## Text provided
Originally Published: March 31, 2007

My suspicion is that most people reading this blog have attended a poetry reading and actually understand what happens there. But as a university professor I have the pleasure of introducing students to poetry readings for the first time. Many of them have never been to a reading and if they even know what happens, usually, they can’t understand the point. Hard to believe when readings are a part of your life. Yet no matter how often it happens, I remain surprised when someone musters up the courage to ask me rather sheepishly, "So what happens at readings?" At first I must seem incredulous, but when I attempt to explain, I begin to wonder about the very idea of readings: “Well. the writer,... well, the writer reads from their work... and... they read.” “So,” they offer, “we listen to someone read a book we could read ourselves—like elementary school?”


Put that way, a reading seems like the dullest waste of time. And my suspicion is that many people, including programmers of festivals and writers themselves, have serious doubts about the use of a reading. Many writers hate to read their work in public. They write to be read in the quiet of isolation. They know that they really have no great gifts as readers of any work, much less their own, and they regard the ritual of standing in front of people and simply reading work as a torture, a kind of punishment inflicted upon them by their publishers and their well-paid publicists.

## What needs to be done
Answer these questions from the blog post about poetry readings.
(a) When was the post originally published?
(b) In what manner do students ask, "So what happens at readings?"
(c) In what setting do many writers want their work to be read?

## Dataset excerpts
Calculated properties

We ran r2SCAN on manganese aluminum silicide (Mn2AlSi) (space group Pmmm, No. 47) and found that its unscreened plasma frequency is 3.66 eV, its Fermi-surface rms average of vF is 4.18 ×10⁵ m/s, its ρ0 × λ is 17.4 ×10⁻¹⁶ Ω m², its lowest plasma frequency ωp is 2.43 eV, its Drude plasma energy (maximum over directions) is 4.46 eV and its product of bulk resistivity and mean free path (ρ0λ) along the optimal axis is 12.2 ×10⁻¹⁶ Ω m².
We ran r2SCAN on MgIr4B4 (space group P42/n) and found that its unscreened plasma frequency is 3.01 eV, its Fermi-surface rms average of vF is 3.01 ×10⁵ m/s, its ρ0 × λ is 18.0 ×10⁻¹⁶ Ω m², its lowest plasma frequency ωp is 2.06 eV, its Drude plasma energy (maximum over directions) is 4.32 eV and its product of bulk resistivity and mean free path (ρ0λ) along the optimal axis is 8.90 ×10⁻¹⁶ Ω m².
We ran r2SCAN on intermetallic CrNiIr6 (space group P4/mmm, No. 123) and found that its unscreened plasma frequency is 6.45 eV, its Fermi-surface rms average of vF is 5.20 ×10⁵ m/s, its ρ0 × λ is 6.68 ×10⁻¹⁶ Ω m², its lowest plasma frequency ωp is 6.13 eV, its Drude plasma energy (maximum over directions) is 6.61 eV and its product of bulk resistivity and mean free path (ρ0λ) along the optimal axis is 6.48 ×10⁻¹⁶ Ω m².
We ran r2SCAN on vanadium molybdenum germanide (VMo2Ge) (space group P4_2/mmc, No. 131) and found that its unscreened plasma frequency is 3.86 eV, its Fermi-surface rms average of vF is 4.09 ×10⁵ m/s, its ρ0 × λ is 14.8 ×10⁻¹⁶ Ω m², its lowest plasma frequency ωp is 3.71 eV, its Drude plasma energy (maximum over directions) is 4.14 eV and its product of bulk resistivity and mean free path (ρ0λ) along the optimal axis is 12.0 ×10⁻¹⁶ Ω m².
We ran r2SCAN on intermetallic ScMg3Pt4 (space group Pmma, No. 51) and found that its unscreened plasma frequency is 5.92 eV, its Fermi-surface rms average of vF is 8.48 ×10⁵ m/s, its ρ0 × λ is 12.5 ×10⁻¹⁶ Ω m², its lowest plasma frequency ωp is 5.11 eV, its Drude plasma energy (maximum over directions) is 6.38 eV and its product of bulk resistivity and mean free path (ρ0λ) along the optimal axis is 10.9 ×10⁻¹⁶ Ω m².
When intermetallic VCo2Ni5 (space group Fmm2, No. 42) is calculated with r2SCAN, the unscreened plasma frequency is 2.99 eV, the Fermi-surface rms average of vF is 1.91 ×10⁵ m/s, the ρ0 × λ is 13.1 ×10⁻¹⁶ Ω m², the lowest plasma frequency ωp is 2.81 eV, the Drude plasma energy (maximum over directions) is 3.22 eV and the product of bulk resistivity and mean free path (ρ0λ) along the optimal axis is 11.7 ×10⁻¹⁶ Ω m².
We ran r2SCAN on intermetallic RhAu5 (space group Amm2, No. 38) and found that its unscreened plasma frequency is 5.05 eV, its Fermi-surface rms average of vF is 6.08 ×10⁵ m/s, its ρ0 × λ is 12.7 ×10⁻¹⁶ Ω m², its lowest plasma frequency ωp is 4.16 eV, its Drude plasma energy (maximum over directions) is 5.94 eV and its product of bulk resistivity and mean free path (ρ0λ) along the optimal axis is 9.21 ×10⁻¹⁶ Ω m².
When intermetallic NiZn3 (space group P6_3/mmc, No. 194) is calculated with r2SCAN, the unscreened plasma frequency is 7.29 eV, the Fermi-surface rms average of vF is 8.22 ×10⁵ m/s, the ρ0 × λ is 8.08 ×10⁻¹⁶ Ω m², the lowest plasma frequency ωp is 6.81 eV, the Drude plasma energy (maximum over directions) is 8.17 eV and the product of bulk resistivity and mean free path (ρ0λ) along the optimal axis is 6.81 ×10⁻¹⁶ Ω m².
When intermetallic Hf2Al3 (space group Fdd2, No. 43) is calculated with r2SCAN, the unscreened plasma frequency is 3.42 eV, the Fermi-surface rms average of vF is 4.20 ×10⁵ m/s, the ρ0 × λ is 18.7 ×10⁻¹⁶ Ω m², the lowest plasma frequency ωp is 2.78 eV, the Drude plasma energy (maximum over directions) is 4.13 eV and the product of bulk resistivity and mean free path (ρ0λ) along the optimal axis is 13.7 ×10⁻¹⁶ Ω m².
We ran r2SCAN on intermetallic MnRh (space group Pm-3m, No. 221) and found that its unscreened plasma frequency is 3.88 eV, its Fermi-surface rms average of vF is 3.07 ×10⁵ m/s and its ρ0 × λ is 11.3 ×10⁻¹⁶ Ω m².
We ran r2SCAN on intermetallic La3NiGa3 (space group C2/m, No. 12) and found that its unscreened plasma frequency is 2.16 eV, its Fermi-surface rms average of vF is 2.39 ×10⁵ m/s, its ρ0 × λ is 27.5 ×10⁻¹⁶ Ω m², its lowest plasma frequency ωp is 1.93 eV, its Drude plasma energy (maximum over directions) is 2.28 eV and its product of bulk resistivity and mean free path (ρ0λ) along the optimal axis is 24.6 ×10⁻¹⁶ Ω m².
When Ca2SnN (space group Cmcm) is calculated with r2SCAN, the unscreened plasma frequency is 4.12 eV, the Fermi-surface rms average of vF is 9.00 ×10⁵ m/s, the ρ0 × λ is 29.6 ×10⁻¹⁶ Ω m², the lowest plasma frequency ωp is 0.38 eV, the Drude plasma energy (maximum over directions) is 6.49 eV and the product of bulk resistivity and mean free path (ρ0λ) along the optimal axis is 13.1 ×10⁻¹⁶ Ω m².
When BaPtZn2Ge (space group I4mm) is calculated with r2SCAN, the unscreened plasma frequency is 4.39 eV, the Fermi-surface rms average of vF is 6.45 ×10⁵ m/s, the ρ0 × λ is 18.6 ×10⁻¹⁶ Ω m², the lowest plasma frequency ωp is 4.04 eV, the Drude plasma energy (maximum over directions) is 5.03 eV and the product of bulk resistivity and mean free path (ρ0λ) along the optimal axis is 18.6 ×10⁻¹⁶ Ω m².
When ordered W0.5Mo0.5Ni3 (space group Pmm2, No. 25) is calculated with r2SCAN, the unscreened plasma frequency is 3.77 eV, the Fermi-surface rms average of vF is 3.05 ×10⁵ m/s, the ρ0 × λ is 11.5 ×10⁻¹⁶ Ω m², the lowest plasma frequency ωp is 2.53 eV, the Drude plasma energy (maximum over directions) is 5.41 eV and the product of bulk resistivity and mean free path (ρ0λ) along the optimal axis is 5.61 ×10⁻¹⁶ Ω m².
We ran r2SCAN on hafnium zirconium phosphide (Hf3Zr4P8) (space group C2/m, No. 12) and found that its unscreened plasma frequency is 4.88 eV, its Fermi-surface rms average of vF is 6.93 ×10⁵ m/s, its ρ0 × λ is 15.1 ×10⁻¹⁶ Ω m², its lowest plasma frequency ωp is 4.86 eV, its Drude plasma energy (maximum over directions) is 4.91 eV and its product of bulk resistivity and mean free path (ρ0λ) along the optimal axis is 15.0 ×10⁻¹⁶ Ω m².
When barium tantalum niobium oxide (Ba2TaNb4O9) (space group P4/mmm, No. 123) is calculated with r2SCAN, the unscreened plasma frequency is 3.06 eV, the Fermi-surface rms average of vF is 5.92 ×10⁵ m/s, the ρ0 × λ is 31.5 ×10⁻¹⁶ Ω m², the lowest plasma frequency ωp is 0.87 eV, the Drude plasma energy (maximum over directions) is 3.69 eV and the product of bulk resistivity and mean free path (ρ0λ) along the optimal axis is 21.7 ×10⁻¹⁶ Ω m².
We ran r2SCAN on intermetallic Ba2Pd2Ga3 (space group C2/m, No. 12) and found that its unscreened plasma frequency is 3.49 eV, its Fermi-surface rms average of vF is 4.60 ×10⁵ m/s, its ρ0 × λ is 20.5 ×10⁻¹⁶ Ω m², its lowest plasma frequency ωp is 2.95 eV, its Drude plasma energy (maximum over directions) is 4.30 eV and its product of bulk resistivity and mean free path (ρ0λ) along the optimal axis is 15.0 ×10⁻¹⁶ Ω m².
We ran r2SCAN on molybdenum aluminum boride (Mo2AlB2) (space group P4/mbm, No. 127) and found that its unscreened plasma frequency is 4.49 eV, its Fermi-surface rms average of vF is 4.31 ×10⁵ m/s, its ρ0 × λ is 11.7 ×10⁻¹⁶ Ω m², its lowest plasma frequency ωp is 3.78 eV, its Drude plasma energy (maximum over directions) is 5.64 eV and its product of bulk resistivity and mean free path (ρ0λ) along the optimal axis is 8.01 ×10⁻¹⁶ Ω m².
We ran r2SCAN on lanthanum rhodium indium germanide (La2Rh4InGe3) (space group P-4m2, No. 115) and found that its unscreened plasma frequency is 3.77 eV, its Fermi-surface rms average of vF is 4.03 ×10⁵ m/s, its ρ0 × λ is 15.2 ×10⁻¹⁶ Ω m², its lowest plasma frequency ωp is 2.60 eV, its Drude plasma energy (maximum over directions) is 4.23 eV and its product of bulk resistivity and mean free path (ρ0λ) along the optimal axis is 12.2 ×10⁻¹⁶ Ω m².
We ran r2SCAN on intermetallic Lu2Co2Pb (space group Cmmm, No. 65) and found that its unscreened plasma frequency is 3.47 eV, its Fermi-surface rms average of vF is 6.09 ×10⁵ m/s, its ρ0 × λ is 26.0 ×10⁻¹⁶ Ω m², its lowest plasma frequency ωp is 1.71 eV, its Drude plasma energy (maximum over directions) is 4.70 eV and its product of bulk resistivity and mean free path (ρ0λ) along the optimal axis is 14.9 ×10⁻¹⁶ Ω m².
We ran r2SCAN on intermetallic Sc3Co (space group Cmcm, No. 63) and found that its unscreened plasma frequency is 1.72 eV, its Fermi-surface rms average of vF is 1.78 ×10⁵ m/s, its ρ0 × λ is 33.4 ×10⁻¹⁶ Ω m², its lowest plasma frequency ωp is 1.39 eV, its Drude plasma energy (maximum over directions) is 1.99 eV and its product of bulk resistivity and mean free path (ρ0λ) along the optimal axis is 26.6 ×10⁻¹⁶ Ω m².
We ran r2SCAN on intermetallic Ca3Ga2Sn4 (space group C2/m, No. 12) and found that its unscreened plasma frequency is 3.14 eV, its Fermi-surface rms average of vF is 5.31 ×10⁵ m/s, its ρ0 × λ is 27.8 ×10⁻¹⁶ Ω m², its lowest plasma frequency ωp is 2.28 eV, its Drude plasma energy (maximum over directions) is 3.97 eV and its product of bulk resistivity and mean free path (ρ0λ) along the optimal axis is 18.0 ×10⁻¹⁶ Ω m².
We ran r2SCAN on Sr2CuSi3 (space group Fmmm) and found that its unscreened plasma frequency is 1.68 eV, its Fermi-surface rms average of vF is 4.46 ×10⁵ m/s, its ρ0 × λ is 78.7 ×10⁻¹⁶ Ω m², its lowest plasma frequency ωp is 1.24 eV, its Drude plasma energy (maximum over directions) is 1.94 eV and its product of bulk resistivity and mean free path (ρ0λ) along the optimal axis is 61.0 ×10⁻¹⁶ Ω m².
When calcium rhodium tin germanide (Ca2RhSnGe) (space group C2/m, No. 12) is calculated with r2SCAN, the unscreened plasma frequency is 2.89 eV, the Fermi-surface rms average of vF is 4.44 ×10⁵ m/s, the ρ0 × λ is 28.0 ×10⁻¹⁶ Ω m², the lowest plasma frequency ωp is 1.75 eV, the Drude plasma energy (maximum over directions) is 4.10 eV and the product of bulk resistivity and mean free path (ρ0λ) along the optimal axis is 14.8 ×10⁻¹⁶ Ω m².
When HoMo6S8 (space group R-3) is calculated with r2SCAN, the unscreened plasma frequency is 1.49 eV, the Fermi-surface rms average of vF is 2.07 ×10⁵ m/s, the ρ0 × λ is 47.0 ×10⁻¹⁶ Ω m², the lowest plasma frequency ωp is 1.03 eV, the Drude plasma energy (maximum over directions) is 2.13 eV and the product of bulk resistivity and mean free path (ρ0λ) along the optimal axis is 22.9 ×10⁻¹⁶ Ω m².
We ran r2SCAN on fcc scandium(III) hydride and found that its unscreened plasma frequency is 2.65 eV, its Fermi-surface rms average of vF is 2.93 ×10⁵ m/s and its ρ0 × λ is 27.1 ×10⁻¹⁶ Ω m².
When CaMg9Au2 (space group I41/amd) is calculated with r2SCAN, the unscreened plasma frequency is 3.77 eV, the Fermi-surface rms average of vF is 5.13 ×10⁵ m/s, the ρ0 × λ is 19.5 ×10⁻¹⁶ Ω m², the lowest plasma frequency ωp is 2.92 eV, the Drude plasma energy (maximum over directions) is 4.12 eV and the product of bulk resistivity and mean free path (ρ0λ) along the optimal axis is 16.7 ×10⁻¹⁶ Ω m².
When fluorite-type lanthanum dihydride is calculated with r2SCAN, the unscreened plasma frequency is 3.97 eV, the Fermi-surface rms average of vF is 5.47 ×10⁵ m/s and the ρ0 × λ is 17.3 ×10⁻¹⁶ Ω m². In the lab, LaH2 (Fm-3m) shows a plasma energy of 3.88 eV (film, ellipsometry).
When Ag5BiSe6 (space group C2/m) is calculated with r2SCAN, the unscreened plasma frequency is 3.06 eV, the Fermi-surface rms average of vF is 4.40 ×10⁵ m/s, the ρ0 × λ is 24.7 ×10⁻¹⁶ Ω m², the lowest plasma frequency ωp is 1.72 eV, the Drude plasma energy (maximum over directions) is 3.61 eV and the product of bulk resistivity and mean free path (ρ0λ) along the optimal axis is 18.5 ×10⁻¹⁶ Ω m².
When Y3Mg3PdAu2 (space group P-62m) is calculated with r2SCAN, the unscreened plasma frequency is 3.79 eV, the Fermi-surface rms average of vF is 4.00 ×10⁵ m/s, the ρ0 × λ is 15.3 ×10⁻¹⁶ Ω m², the lowest plasma frequency ωp is 3.10 eV, the Drude plasma energy (maximum over directions) is 4.89 eV and the product of bulk resistivity and mean free path (ρ0λ) along the optimal axis is 8.99 ×10⁻¹⁶ Ω m².
We ran r2SCAN on LaNi5P2 (space group Immm) and found that its unscreened plasma frequency is 2.86 eV, its Fermi-surface rms average of vF is 2.48 ×10⁵ m/s, its ρ0 × λ is 16.6 ×10⁻¹⁶ Ω m², its lowest plasma frequency ωp is 2.51 eV, its Drude plasma energy (maximum over directions) is 3.19 eV and its product of bulk resistivity and mean free path (ρ0λ) along the optimal axis is 13.8 ×10⁻¹⁶ Ω m².
We ran r2SCAN on intermetallic NiPdZnGa (space group F-43m, No. 216) and found that its unscreened plasma frequency is 7.37 eV, its Fermi-surface rms average of vF is 7.89 ×10⁵ m/s and its ρ0 × λ is 7.30 ×10⁻¹⁶ Ω m².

## Answer box
(a) March 31, 2007.
(b) Rather sheepishly, after mustering up the courage.
(c) In the quiet of isolation.